Friday 5 April 2013

Spaceheads - Sun Radar EP (Electric Brass Records)




Sun Radar EP 
(ELECTRIC BRASS RECORDS) www.electricbrass.com 

Freedom is a word whose meaning changes depending on the context. In the musical sense, 'free' is applied to an open-ended kind of improvised jazz, where musicians play without foreknowledge, without the safety-net of strict time or pre-set chord changes. In the political sense, it means a state of liberty, where the citizen is unbound by rules. A few potent pop songs from the sixties evoke that sense of living without limits which is the promise of freedom. I might mention 'Georgy Girl' by the Seekers, 'Ticket to Ride' by the Beatles and 'Summer Holiday' by Cliff Richard.

Spaceheads, the duo comprised of Andy Diagram and Richard Harrison, are very much part of the international free jazz  community, yet their stuff is very structured, bound by the technology of loops and harmonisers and effects that transforms Diagram's single trumpet into a complete orchestra. And Harrison is the funkiest of all improvising drummers, as much Pretty Purdie as Andrew Cyrille. Sun Radar, the title-track of this 4-track EP, is Bonkers Blaxploitation with gurgling electronica taking the role of wah-wah guitar. The funk of 'Atomic Clock' is urgent and implacable with a touch of dread. So far, so Spaceheads. 

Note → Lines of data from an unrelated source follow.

Calculated properties

Q: What does DFT (PBEsol) give for Be<sub>2</sub>Cd<sub>3</sub>S<sub>4</sub>Te (I-4m2)?
A: The calculated direct gap E<sub>g</sub>,dir is 0.778 eV.

Task: estimate the PBE0@PBE result for tetragonal BaSrHf2O6 (P4/mmm).
Answer: calculated direct gap E<sub>g</sub>,dir 6.240 eV

Q: What does DFT (PBE) give for YGaN<sub>2</sub> (P-4m2) (on the lattice of InGaN2)?
A: The average distance from each atom to its closest neighbor is 2.032 Å and the Y-site bond length averaged over the 4 nearest neighbours is 2.184 Å.

Task: estimate the DFT (PBE) result for HfSi<sub>5</sub>N<sub>8</sub> (I-4).
Answer: volume per atom 11 Å^3/atom

Q: What does PW91 give for a freestanding sheet of AgGaSSe (on the lattice of InGaSSe)?
A: The mean density of states in a window of roughly ±0.2 eV centred on E<sub>F</sub> is 0.743 states/eV per atom.

Q: What does r2SCAN+SOC give for Ba<sub>2</sub>HfPbO<sub>6</sub> (P4/mmm) (+1.2% uniaxial strain along [001]) (remark: doubtful)?
A: The directionally averaged hole effective mass (harmonic mean) is 0.558 m_0.

Task: estimate the HSE06 hybrid DFT result for a freestanding sheet of PbSe.
Answer: electron affinity 3.1 eV

Task: estimate the DFT (PBEsol) result for Zr5Nb3 (Pm) (on the lattice of Ti5Nb3).
Answer: mean density of states in a window of roughly ±0.2 eV centred on E<sub>F</sub> 0.989 states/eV per atom

Q: What does PBE+D3(BJ) give for NaGe<sub>2</sub> (P-3m1)?
A: The volume per atom is 23 Å^3/atom.

Q: What does DFT (PBE) give for NaPt3Al (P6/mmm)?
A: The volume per atom is 18 Å^3/atom.

Task: estimate the DFT (PBEsol) result for Mg<sub>2</sub>ZnO<sub>3</sub> (C2/m).
Answer: directionally averaged hole effective mass (harmonic mean) 1.425 m_0

Q: What does PET-MAD-S 1.6 (machine-learned potential) give for Ga<sub>2</sub>Al<sub>2</sub>N<sub>3</sub>P (Pm)?
A: The minimum optical phonon frequency ω<sub>min</sub> at the Γ point (imaginary modes negative) is 125.2 1/cm.

Task: estimate the DFT (PBEsol) result for AlGa<sub>2</sub>P<sub>3</sub> (Imm2) (at 8 GPa).
Answer: shear modulus (VRH average) 50.85 GPa, Hill-averaged Young's modulus 133.4 GPa, Poisson's ratio (Voigt–Reuss–Hill average) 0.312, v<sub>L</sub> (polycrystal) 6.966 km/s and polycrystalline shear wave velocity 3.639 km/s

Task: estimate the SevenNet-l3i5 (machine-learned potential) result for ZrTiS<sub>4</sub> (P2<sub>1</sub>/m).
Answer: volume per atom 19 Å^3/atom

Task: estimate the r2SCAN+rVV10 result for Pd<sub>6</sub>GeSi<sub>2</sub> (P-62m) (remark: doubtful: it includes the strain energy of another functional's geometry).
Answer: formation energy -0.6 eV per atom

Task: estimate the r2SCAN meta-GGA result for Na<sub>5</sub>Cl<sub>4</sub>Br (I4/mmm).
Answer: volume per atom 23 Å^3/atom

Q: What does DFT (PBEsol) give for Al3GaTe4 (I422)?
A: The volume per atom is 26 Å^3/atom.

Q: What does r2SCAN meta-GGA give for Ti<sub>2</sub>Ni<sub>2</sub>GeSi (P2<sub>1</sub>/m)?
A: The shortest Ni–X distance (X in the first shell) is 2.285 Å and the d<sub>max</sub> from Ni to its first coordination shell is 2.987 Å.

Task: estimate the DFT (PBEsol) result for AgAu<sub>3</sub>O<sub>2</sub> (R-3m).
Answer: calculated direct gap E<sub>g</sub>,dir 1.070 eV

Task: estimate the DFT (PBE) result for rock-salt TaC (Fm-3m).
Answer: mean density of states in a window of roughly ±0.2 eV centred on E<sub>F</sub> 0.321 states/eV per atom, mean Fermi speed 9.444 10⁵ m/s, shear modulus (VRH average) 218.5 GPa, Hill-averaged Young's modulus 535.7 GPa, C<sub>11</sub> 727.5 GPa and C<sub>12</sub> 125.3 GPa
In the lab, it shows a shear modulus of 220 GPa (B1, 300 K), a Young's modulus of 560 GPa, a C11 of 595 GPa (B1, single crystal, ultrasonics) and a C12 of 150 GPa (B1, single crystal, neutron data).

Task: estimate the DFT (PBEsol) result for CaLa<sub>2</sub>TiO<sub>6</sub> (P2<sub>1</sub>/c) (+0.75% uniaxial strain along [010]).
Answer: length of lattice vector a 5.620 Å, unit-cell parameter b 5.897 Å, lattice constant c 9.828 Å, ρ 5.732 g cm⁻³, average distance from each atom to its closest neighbor 2.081 Å and shortest La–X distance (X in the first shell) 2.358 Å

Q: What does PBE+D3(BJ) give for VW<sub>2</sub>NbS<sub>8</sub> (Pmm2)?
A: The volume per atom is 18 Å^3/atom.

Task: estimate the PET-OMat-S (machine-learned potential) result for Ga<sub>5</sub>AlP<sub>5</sub>Sb (P3m1).
Answer: C<sub>44</sub> 35.83 GPa

Q: What does DFT (PBE) give for fluorite-type PtAl2 (Fm-3m)?
A: The C<sub>44</sub> is 44.88 GPa.

Q: What does DFT (PBEsol) give for ZrTiSi<sub>2</sub> (Pmc2<sub>1</sub>)?
A: The mean density of states in a window of roughly ±0.2 eV centred on E<sub>F</sub> is 0.293 states/eV per atom.

Task: estimate the Tersoff (force field) result for SiGe (P63/mmc) (-1.2% uniaxial strain along [11-20]).
Answer: minimum optical phonon frequency ω<sub>min</sub> at the Γ point (imaginary modes negative) 76.76 1/cm

Q: What does PBE+U give for SrMn<sub>2</sub>B<sub>2</sub>O<sub>7</sub> (R32)?
A: The length of lattice vector a is 5.116 Å and the lattice constant c is 25.36 Å.

Task: estimate the PW91 result for Ti<sub>2</sub>PtAl<sub>5</sub> (P2) (on the lattice of Ti2NiAl5).
Answer: mean density of states in a window of roughly ±0.2 eV centred on E<sub>F</sub> 0.560 states/eV per atom

Task: estimate the WC result for Cd2Zn3S3Se2 (R3m) (+1.6% biaxial strain in the (0001) plane, other dimensions held).
Answer: directionally averaged hole effective mass (harmonic mean) 0.325 m_0

Q: What does r2SCAN meta-GGA give for FeGa<sub>2</sub>Se<sub>4</sub> (I-42m)?
A: The net magnetization is 0.0 μB per atom.

Q: What does PBE+U give for Sr2CoSbO6 (C2/m)?
A: The net magnetization is 0.0 μB per atom.

Q: What does DFT (PBEsol) give for 3R-CaSi2 (R-3m) (+2.4% biaxial strain in the (0001) plane)?
A: The length of lattice vector a is 3.901 Å, the lattice constant c is 15.52 Å, the ρ is 2.344 g cm⁻³, the average distance from each atom to its closest neighbor is 2.654 Å, the shortest Si–X distance (X in the first shell) is 2.448 Å and the d<sub>max</sub> from Si to its first coordination shell is 2.448 Å.
In the lab, unstrained CaSi2 (3-layer polytype, R-3m) shows a = 3.825, c = 15.882 Å (powder X-ray diffraction). In the lab, unstrained CaSi2 (C12, R-3m) shows a density of 2.5 g/cm³.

But I was really hooked by 'Miles to Go', where Harrison's hammering tirade is allied to a melody that could be Neal Hefti or Burt Bacharach. In other words, a throwback to the limitless promise of the sixties, as in definition three above. The fourth cut 'North of the Border' uses drifting chords and echoing beats to set up a sense of expectation, which it then realises with a tune of, well, words are inadequate to describe… Ninja triumphalism? (It sounds vaguely oriental anyway.) In short, it's fab! 

I love the playfulness of Spaceheads, the way they integrate pop culture into their artful constructions (lots of wide-screen cinema on this one) and the way the transcend the clatter and clutter with the direct simplicity of melody. I love them for the unabashed sense of pleasure they communicate. Their longevity (Diagram has quit and rejoined James a few times during their lifespan) means that the technology they use has passed from novelty to common currency. It doesn't matter; it's what they do with it. Spaceheads, a small and flexible unit, delineate the possibilities of trumpet, percussion and electronica with an endless, inexhaustible imagination. 

And could the title, Sun Radar be a nod to the gentle genius of avant-garde jazz? Almost certainly. The EP comes in vinyl and CD format; I would plump for the 180 gram sonic majesty of the former.